% Generated by roxygen2: do not edit by hand
% Please edit documentation in R/contentscraper.R
\name{ContentScraper}
\alias{ContentScraper}
\title{ContentScraper}
\usage{
ContentScraper(webpage, patterns, patnames, excludepat,
  ManyPerPattern = FALSE, astext = TRUE, encod)
}
\arguments{
\item{webpage}{character, a web page as text.}

\item{patterns}{character vector, one or more XPath patterns to extract from the web page.}

\item{patnames}{character vector, given names for each xpath pattern to extract.}

\item{excludepat}{character vector, one o more Xpath to exclude from the extracted content.}

\item{ManyPerPattern}{boolean, If False only the first matched element by the pattern is extracted (like in Blogs one page has one article/post and one title).

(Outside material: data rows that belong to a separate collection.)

- TmNiGa2 (Cmcm): ML-r2SCAN intrinsic resistivity at 300 K 19.3 μΩ·cm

ZnMnTeS (space group R3m)
functional: ML-HSE06 hybrid DFT
estimated VBM–CBM gap: 2.3 eV

Mn₃Tl₄Fe₃Se₁₂ (space group Pmn2₁)
functional: ML-r2SCAN meta-GGA
bulk modulus B_0: 21 GPa

Mg₀.₆₂₅Cd₀.₃₇₅Te/MgTe₀.₈₇₅Se₀.₁₂₅ heterostructure, coherently strained to (110)-oriented CdTe
functional: ML-HSE06+SOC
remark: this method failed a lab check
VBM of Cd₀.₃₇₅Mg₀.₆₂₅Te relative to MgSe₀.₁₂₅Te₀.₈₇₅: 0.3 eV

Ti3SnO8 (space group P1), (111) surface
functional: ML-r2SCAN meta-GGA
E_surf: 1.1 J m-2

TaVS (space group P2₁/c)
functional: ML-r2SCAN+rVV10
modulus of elasticity in shear: 90 GPa

bilayer Ti2AsSe2
functional: ML-r2SCAN+rVV10
remark: this method failed a lab check
work of separation: 0.37 J m-2

Fe(110)–α-silicon nitride-type Si₃N₄(0001) interface
functional: ML-r2SCAN+rVV10
remark: this method failed a lab check
work of separation: 2.9 J m-2

KNaNp₂S₂I₈ (space group P3m1)
functional: ML-r2SCAN meta-GGA
estimated VBM–CBM gap: 0.6 eV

Otherwise if set to True  all nodes matching the pattern are extracted (Like in galleries, listing or comments, one page has many elements with the same pattern )}

\item{astext}{boolean, default is TRUE, HTML and PHP tags is stripped from the extracted piece.}

\item{encod}{character, set the weppage character encoding.}
}
\value{
return a named list of extracted content
}
\description{
From a given web page as text _character_ and a set of named XPath patterns, this function extracts selected parts of the HTML document then it returns a list of extracted contents.
}
\examples{

pageinfo<-LinkExtractor("http://glofile.com/index.php/2017/06/08/athletisme-m-a-rome/")
#Retreive the webpge header and data

Data<-ContentScraper(pageinfo[[1]][[10]],c("//head/title","//*/article"),c("title", "article"))
#Extract the title and the article from webpage content using Xpaths

}
\author{
salim khalil
}